One Flower Opens
At some times in our life a mysterious inner
barrier loosens, and we experience directly that which we
have been yearning for or vaguely felt or perhaps just heard
about or never surmised at all. In that incompatible moment
the most exquisite, the most prodigious flow of realization
enters our awareness: we have contacted the highest realm
of our being, our superconscious.
"It all happened in a second, but it was the most important
moment of my life," says a woman reporting such an experience.
"This was Reality. I had been through a long sleep and
suddenly woke up. There was this overwhelming love, and it
wasn't I who was very loving, or something that was loving
me, love itself was just there. Even the air seemed to be
alive, the nothingness seemed to be scintillating with this
love. It all suddenly made sense." And the practical
consequences were certainly no less intense than the subjective
feeling. This woman, who had been refusing to feed herself
for several months and was on the point of dying of starvation,
decided to start eating again after this experience and gradually
regained her health.
Even though these phenomena are intrinsically valuable and
practically relevant, for years they have been excluded from
the study of psychology and relegated to the supernatural,
explained away as pathological, or dubbed self-suggestion.
Rarely have they been studied as natural facts, as we can
study a leaf, for instance, a bird, or a planet. Fortunately,
in more years studies have been published giving more satisfactory
descriptions and explanations, and research has shown how
superconscious or transpersonal states are not the monopoly
of a few, but rather common occurrence in the life of many.
However, we are still far from being able to answer fully
some fundamental questions concerning transpersonal states.
For example, how do they manifest themselves? What influence
can they have on the psyche? What is their meaning and function
in human existence? What are the laws that govern them? Which
techniques can be used to evoke them? Answering these questions
is certainly an enormous task, and the consideration in this
chapter and the next ones very far, of course, from being
exhaustive are an attempt to formulate a few working hypotheses.
We can perhaps start by pointing out how inadequate it is
to believe, as it is sometimes implied, that there is a single
stable state of "enlightenment" or "liberation,"
to be reached once and for all and to be enjoyed permanently.
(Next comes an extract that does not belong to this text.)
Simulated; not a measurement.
{"property": "binding energies and charge levels of a defect pair", "host": "rutile GeO₂", "formula": "GeO2", "space_group": "P4_2/mnm", "defect": "Ga on a site of Ge next to Sb on a site of Ge", "symbol": "Ga_Ge–Sb_Ge", "method": "The defects' values and the gaps are calculated by DFT, and not measured. The main ones are the hybrid HSE06's, with PBE0's and r²SCAN's beside them where those were obtained. The program is the DFT code, a plane-wave PAW code, at 420 eV, with one mean-value k-point in each supercell. In every functional the cell is held at r²SCAN's lattice, and the host's sites and the distances between them are r²SCAN's. At each charge r²SCAN relaxed many starts in the small cell (sites, bonds made or broken, spins and random moves), and the best of those in the main cell. HSE06 then relaxed the best few at the charges that might be stable, with further starts where a carrier might settle on one atom. PBE0, whose gap is wider, relaxed HSE06's lowest states again. Charged cells have Kumagai and Oba's correction (Phys. Rev. B 89, 195205), by our own code, with the static permittivity. Band edges are the perfect crystal's in the same functional, a hybrid's from a coarse mesh plus r²SCAN's change to a fine one, and they aren't shifted to the measured gap. As a check of the size, r²SCAN's lowest structures were relaxed again in the large cell. There is no spin–orbit coupling, dispersion term or vibrational energy. Each run's spin is collinear and fixed. Open shells with no net spin were tried only on dangling bonds in a covalent crystal, or where some moments had turned over by themselves. Holes on separate anions were mostly tried only with parallel spins, so their net spin is undecided.", "known_error": "Against 60 measured levels of pairs, most of them in Si and none a deep one in an oxide, this method's HSE06 missed by 0.09 eV on average and by at most 0.42, so close levels or spins may be in the wrong order, and 14 of the 60 came out metastable or at or beyond a band's edge. Against 18 measured binding energies HSE06 missed by 0.21 eV on average and by at most 0.74, nearly always binding too strongly. Other functionals' values weren't checked against measurements. Levels in wide-gap oxides and nitrides are probably less sure, since they move with the share of exact exchange. The large cell moved about 95% of r²SCAN's levels and bindings by 0.09 eV or less, though it tends to move a layered host's further. Searching 61 defects again, with three times the random moves, found a lower state in HSE06 for 5 of them, by 0.2 to 0.5 eV, and at 7 of 183 stable charges.", "definitions": "The two parts are nearest neighbours of their kinds of site, and an interstitial lies beside its partner or on an atom beside it. A binding energy is the separate parts' energy less the pair's, so it's positive where they attract. At a fixed charge the parts share it in the cheapest way that their counted states allow, which may leave a hole (h⁺) or an electron (e⁻) to the crystal. At a given Fermi level each has its own stable charge, and electrons come and go at that level. A neutral defect is the lowest of its neutral state and its charged ones with their carriers given to the crystal, at the band's edge or self-trapped. Each charge has the lowest sites, shape and spin that were found for it, so a level may join states on unlike sites. Levels are thermodynamic. Stable charges, structures and unlabelled values are HSE06's. A level at or just beyond an edge is of a localised state, and may lie inside the real gap, above all where HSE06's is too narrow. Another functional's values are for the same charges, from its own valence band, and may lie outside its own gap. They're left out where no such state was obtained in it, or its lowest isn't counted. A state isn't counted if a carrier has over 30% of its weight spread on the far half of the atoms, so shallow, hydrogen-like levels are missing, and such a donor or acceptor shows as charged across the gap. Nor is one in which the host breaks down at an extreme charge, by joining its anions with more holes than the parts bring or by further atoms leaving their sites, though most that have a milder charge's shape do count, as do most pairs with v_O at +2. Such states weren't searched in full. A state's energy is its cell's less the perfect cell's, with its electrons exchanged at the valence band's top and no reservoir for its atoms. Its nearest atoms are in Å from its middle. An atom's moment is the spin in its share of the cell, which can be a neighbour's dangling bond's. A small v is a vacancy.", "notes_with_values_in_HSE06_unless_they_name_another_method": [], "band_gap_eV": {"HSE06": 3.74, "PBE0": 4.47, "r2SCAN": 2.52}, "binding_energies": {"at_fixed_charge": [{"reaction": "Ga_Ge(-1) + Sb_Ge(+1) → Ga_Ge–Sb_Ge(0)", "binding_eV": {"HSE06": 0.43, "PBE0": 0.43, "r2SCAN": 0.43, "r2SCAN_in_the_large_cell": 0.43}}], "by_fermi_level_in_HSE06": [{"fermi_level": "the valence band's top", "reaction": "Ga_Ge(0) + Sb_Ge(+1) + e⁻ → Ga_Ge–Sb_Ge(0)", "binding_eV": {"HSE06": 0.19}}, {"fermi_level": "mid-gap", "reaction": "Ga_Ge(-1) + Sb_Ge(+1) → Ga_Ge–Sb_Ge(0)", "binding_eV": {"HSE06": 0.43}}, {"fermi_level": "the conduction band's bottom", "reaction": "Ga_Ge(-1) + Sb_Ge(+1) → Ga_Ge–Sb_Ge(0)", "binding_eV": {"HSE06": 0.43}}], "between_neutral_defects_in_HSE06": {"binding_eV": {"HSE06": 3.93}, "with_their_carriers_in_the_crystal": ["Sb_Ge(+1)"]}, "further_apart_in_r2SCAN": {"charge": 0, "about": "Some pairings beyond nearest neighbours, on the nearest pair's kinds of site, each relaxed once at its spin, with no search. A negative energy means that it's bound more strongly.", "pairings": [{"sites_apart_Å": 4.41, "energy_above_the_nearest_pair_eV": {"r2SCAN": 0.18}}]}}, "stable_charges_in_HSE06": [0], "charge_transition_levels": [], "parts_alone": {"Ga_Ge": {"stable_charges_in_HSE06": [0, -1], "charge_transition_levels": [{"transition": "(0/-1)", "above_valence_band_eV": {"HSE06": 0.23, "PBE0": 0.62}, "below_conduction_band_in_HSE06_eV": 3.51}]}, "Sb_Ge": {"stable_charges_in_HSE06": [1], "charge_transition_levels": []}}, "states": [{"method": "HSE06", "charge": 2, "stable_for_fermi_levels_eV": null, "net_spin_μB": 2, "structure": "One Sb lies on a 6-fold site of Ge, with 6 O at 1.93 to 1.97 Å. One Ga lies on a 6-fold site of Ge, with 6 O at 1.85 to 2.09 Å. Those two atoms are 2.91 Å apart. Its largest moments, in μB, are 0.83 on O and 0.81 on O.", "energy_eV": {"HSE06": -1679.028}, "of_which_Kumagai_Oba_correction_eV": 0.681}, {"method": "HSE06", "charge": 1, "stable_for_fermi_levels_eV": null, "net_spin_μB": 1, "structure": "One Sb lies on a 6-fold site of Ge, with 6 O at 1.93 to 1.96 Å. One Ga lies on a 6-fold site of Ge, with 6 O at 1.89 to 2.02 Å. Those two atoms are 2.90 Å apart. Its largest moments, in μB, are 0.81 on O.", "energy_eV": {"HSE06": -1679.519}, "of_which_Kumagai_Oba_correction_eV": 0.21}, {"method": "HSE06", "charge": 0, "stable_for_fermi_levels_eV": [0.0, 3.74], "net_spin_μB": 0, "structure": "One Sb lies on a 6-fold site of Ge, with 6 O at 1.92 to 1.97 Å. One Ga lies on a 6-fold site of Ge, with 6 O at 1.90 to 1.97 Å. Those two atoms are 2.93 Å apart.", "energy_eV": {"HSE06": -1679.584}, "of_which_Kumagai_Oba_correction_eV": 0, "nearest_atoms": ["Sb 0.00 0.00 1.47", "Ga 0.00 0.00 -1.47", "O 0.88 -0.88 -2.91", "O -0.88 0.88 -2.91", "O -0.90 0.90 0.02", "O 0.90 -0.90 0.02", "O -0.87 0.87 2.99", "O 0.87 -0.87 2.99", "O 1.39 1.39 1.48", "O -1.39 -1.39 1.48", "O 1.39 1.39 -1.39", "O -1.39 -1.39 -1.39"], "next_state_found": {"method": "HSE06", "higher_by_eV": {"HSE06": 0.06}, "net_spin_μB": 0, "structure": "One Sb lies on a 6-fold site of Ge, with 6 O at 1.92 to 1.97 Å. One Ga lies on a 6-fold site of Ge, with 6 O at 1.90 to 1.96 Å. Those two atoms are 3.47 Å apart."}}], "search": {"charges_tried": [-2, -1, 0, 1, 2], "r2SCAN_relaxations_in_the_small_cell": 192, "r2SCAN_relaxations_in_the_main_cell": 9, "HSE06_relaxations": 10}, "host_crystal": {"lattice": "relaxed in r²SCAN", "primitive_cell_Å": ["0.0000 0.0000 2.8698", "4.4105 0.0000 0.0000", "0.0000 4.4105 0.0000"], "atoms_Å": ["Ge 0.0000 0.0000 0.0000", "Ge 2.2052 2.2052 1.4349", "O 1.3496 1.3496 0.0000", "O 3.0609 3.0609 0.0000", "O 0.8556 3.5549 1.4349", "O 3.5549 0.8556 1.4349"], "static_permittivity_in_r2SCAN_xx_yy_zz": [14.1, 14.1, 10.4], "supercells": {"small": {"atoms": 84, "nearest_image_Å": 9.7}, "main": {"atoms": 144, "nearest_image_Å": 12.3, "matrix": [[3, 0, 2], [-3, 2, 0], [-3, 0, 2]], "k_point": [0.23, -0.23, 0.25]}, "large": {"atoms": 360, "nearest_image_Å": 16.4}}}, "run_times": ["search of many r²SCAN relaxations, four at a time, in the small cell, 8 runs (84 atoms): 494 to 1,190 s each on 16 vCPUs (AMD EPYC).", "r²SCAN relaxation, in the main cell, 11 runs: 38 to 154 s each on 8 vCPUs (AMD EPYC).", "HSE06 band edges, in the primitive cell (6 atoms): 9 s on 32 vCPUs (AMD EPYC).", "r²SCAN band edges, in the primitive cell, 2 runs (6 atoms): 5 to 11 s each on 32 vCPUs (AMD EPYC).", "HSE06 relaxation, in the main cell, 11 runs: 5 to 17 s each on one H100.", "r²SCAN relaxation, in the large cell, 2 runs: 5 to 6 s each on one H100.", "PBE0 relaxation, in the main cell, 3 runs: 5 to 10 s each on one H100.", "PBE0 band edges, in the primitive cell (6 atoms): 12 s on 32 vCPUs (AMD EPYC)."]}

I particularly recall that when I tackled Assagioli on this
point he replied, smiling: "Life is movement, and the
superconscious realms are in continuous renewal. In this adventure
we move from revelation to revelation, from joy to joy. I
hope you do not reach any 'stable state.' A 'stable state'
is death."
To understand how this is the case, it is sufficient to consider
a few of the nearly infinite variety of forms which superconscious
experiences are reported to take:
An insight
The sudden solution of a difficult problem
Seeing one's life in perspective and having a clear sense
of purpose
A transfigured vision of external reality
The apprehension of some truth concerning the nature of the
universe
A sense of unity with all beings and of sharing everyone's
destiny
Illumination
An extraordinary inner silence
Waves of luminous joy
Liberation
Cosmic humour
A deep feeling of gratefulness
An exhilarating sense of dance
Resonating with essence of beings and things we come in contact
with
Loving all persons in one person
Feeling oneself to be the channel for a wider, stronger force
to flow through
Ecstasy
An intimation of profound mystery and wonder
The delight of beauty
Creative inspiration
A sense of boundless compassion
Transcendence of time and space as we know them
The rhythm of superconscious experience can also vary greatly.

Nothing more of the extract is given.